You and I continue our journey along the paths of the wisdom of Christian prayer of the Church of Christ. And today I would like to think with you about a psalm, which for almost 2000 years shaped the conscience and prayer life of Christians. But praying the psalms is a school of prayer that is much older. Psalms occupy a special place in the life of God's people.

We know that the Book of Psalms belongs to the divinely inspired books of the Holy Scriptures. It is so interesting that psalms are prayers, they are the word of man, the word of a supplicant, spoken to God. But as a divinely inspired text, these words of prayer became the Word of God, which is addressed to man. Here the words of the Apostle Paul are fulfilled, that it is the Holy Spirit Who teaches the person praying how and what to pray for. And the psalms are precisely those prayers of the Old Testament people of God, which became a divinely inspired biblical text, the Word of God, addressed to us even today, and thus a school of a true prayerful person.

We know that all the churches that preserved the apostolic tradition developed the prayer life of their communities thanks to the Book of Psalms. All our services of the daily cycle—Vespers, the Hours, Matins—naturally developed as psalm prayers. Therefore, I encourage all of you to pay special attention to this Word of God, to this school of God's prayer, which the Lord God is giving us today. We know that Jesus Christ himself prayed with psalms, the Holy Theotokos and all those people we read about in the Holy Scriptures, they prayed with psalms.

We attribute the psalms to the psalmist, the Prophet David, and today they can be an invaluable treasure for us, which we can use to compare our feelings, our thoughts, our intentions with what we find in God's Word, the Book of Psalms.

In the tradition of our Church, we have a special type of psalm prayer, which is called a prayer Psalter. This is a book that divides all 150 psalms into 20 parts, 20 kathismata. And we remember well that we were all brought up in the prayer of the Psalter, especially when we bid farewell to our deceased. This tradition of reading the Psalter over our dead, whom we accompany to the Heavenly Kingdom, is an integral part of the treasury of the Church's prayer tradition. And every time we are met with or beset by some difficult circumstances, God's people pray the Psalms. I encourage all of you to discover this book of Christian prayer wisdom. I remember how in our people it was always considered a duty to know several psalms by heart, in particular the penitential Psalm 50 "Have mercy on me, O God…," or Psalm 90 "He Who dwells in the help of the Most High…," which are a prayer, a request for God's protection among dangers.

May these divinely inspired psalms, which we, passing through our own hearts, will direct to the Lord God, will make us successful supplicants. May the Lord God accept from the lips of our Church psalms and prayers, as the Apostle Paul says about it, for the living and the dead, for all those who especially ask for our prayers today.

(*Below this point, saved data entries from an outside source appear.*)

Predictions of a model fitted to DFT for possibly hypothetical materials (not first-principles results):

We ran ML-DFT-HSE06 on a vacancy on the I sublattice (V_I) in Rb2IF7 (C2/c) (remark: further charges may be stable) and found that its transition level above valence band (+1/0) is 1.53 eV.
When melt-quenched amorphous SiO2-WO3 (molar ratio 87:13) is calculated with ML-r2SCAN+rVV10 (remark: a learned potential made the glass), the density is 2.83 g/cm³.
When melt-quenched amorphous La0.62Si0.27Al0.11O1.45N0.13 is calculated with an ML model of a learned potential, the density is 5.17 g/cm³.
We ran ML-DFT-r2SCAN on Hf2ScTe (P42/n) and found that its predicted band gap is 0.00 eV.
When Yb2Cu2O5 (Pna21) is calculated with ML-DFT-r2SCAN, the energy of formation is -2.25 eV per atom.
When AlP0.1875Sb0.8125/Al0.0625Ga0.9375Sb on InP(001) is calculated with ML-HSE06 with spin–orbit coupling (remark: this method failed a lab check), the electron barrier from the first layer into the second is 0.10 eV.
We ran ML-DFT-HSE06 on RuAl15Bi8As8 (C2) and found that its predicted band gap is 0.28 eV.
When Ba2NiNpO8 (Cmmm) is calculated with ML-r2SCAN+U, the mean electron mass is 5.2 electron masses.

Surrogate-model predictions for real and hypothetical materials

crystal & symmetry & functional & shear modulus [GPa] \\
\hline
N$_{14}$Sc$_8$Zr$_7$ & R$\bar{3}$m, No. 166 & ML-r²SCAN & 165 \\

# Estimates from a network trained on simulations

Compound	Space group	System	Method	Remark	E(+/0) - E_VBM [eV]
Ga4FeAs3P2	P21/c	Fe on P's site	ML-HSE06	further charges may be stable	0.1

formula	space group	system	method	remark	result
CuTi2SbO6	Pbca	-	ML-r2SCAN and r2SCAN+rVV10	-	static ε_r 27
Ba2BeCa3O6	Cmc21	temperature: 300	ML-r2SCAN	-	r2SCAN-BTE orientationally averaged lattice thermal conductivity at 300 K in the isotopically pure limit 2.6 W/(m·K)
AgO5SeTl	C2	-	ML-r2SCAN+rVV10	-	CBM effective mass 0.4 m₀
orthorhombic perovskite-structured SrSnO3(001)/Nb(110) interface	-	-	ML-r2SCAN+rVV10	this method failed a lab check	interfacial work of separation 3.6 J/m^2
(C4H6O4)(CH4OLi2)	I-43m	-	ML-r2SCAN+rVV10	-	ΔE_f -0.8 eV atom⁻¹
amorphous Ge23Si9As11Te53Se4	-	-	an ML model of a learned potential	-	mass per unit volume 4.9 g/cc
P63/mmc BN(0001)/I-4 BAsO4(100) interface	-	-	ML-r2SCAN+rVV10	this method failed a lab check	interfacial work of separation 0.2 J/m^2
Ir(001) on SiC(11−20) (4H structure)	-	-	ML-r2SCAN+rVV10 with HSE06 band edges	-	E_c − E_F at the interface 1.8 eV
In0.625Ga0.375As0.9375Sb0.0625/In0.6875Ga0.3125As0.4375P0.5625 on GaSb(001)	-	-	ML-HSE06 with spin–orbit coupling	this method failed a lab check	conduction-band edge of In0.6875Ga0.3125As0.4375P0.5625 above that of In0.625Ga0.375As0.9375Sb0.0625 0.3 eV
garnet-type Ca3O12Te2Zn3	-	Ho_Ca	ML-DD-RSH-CAM	further charges may be stable; 4f levels left out	transition level ε(+/0) measured from the VBM 5.7 eV
InAs0.9375Sb0.0625/In0.875Al0.125As0.5Sb0.5 on CdSe(001)	-	-	ML-HSE06 with spin–orbit coupling	this method failed a lab check	conduction-band edge of In0.875Al0.125As0.5Sb0.5 above that of InAs0.9375Sb0.0625 0.4 eV
P-3m1 MgCl2(0001) on Fm-3m CaF2(111)	-	-	ML-r2SCAN+rVV10	this method failed a lab check	interfacial work of separation 0.2 J/m^2
Ga22Te30S48 glass	-	-	ML-HSE06	a learned potential made the glass	predicted band gap excluding tail states 1.6 eV
Ca16Pt7	P6/mmm	-	ML-r2SCAN	-	predicted bandgap energy 0.0 eV
CrCs12FH11O6Se4	P-1	(001) surface	ML-r2SCAN+rVV10	-	surface energy per unit area 0.2 J/m^2
Ba14Zn7Ag9Pd7	Amm2	-	ML-r2SCAN	-	predicted bandgap energy 0.0 eV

OnGod, bless Ukraine. O God, teach us to pray. Accept the prayers of Your children, be with us in the midst of all these sufferings, sorrows, dangers of our existence in the midst of war. O God, give us the strength to endure everything, give us the strength to win, give us the power of prayer to defeat the power of the enemy's weapons. May Your peace reign in our hearts, and Your grace grant victory to Ukraine.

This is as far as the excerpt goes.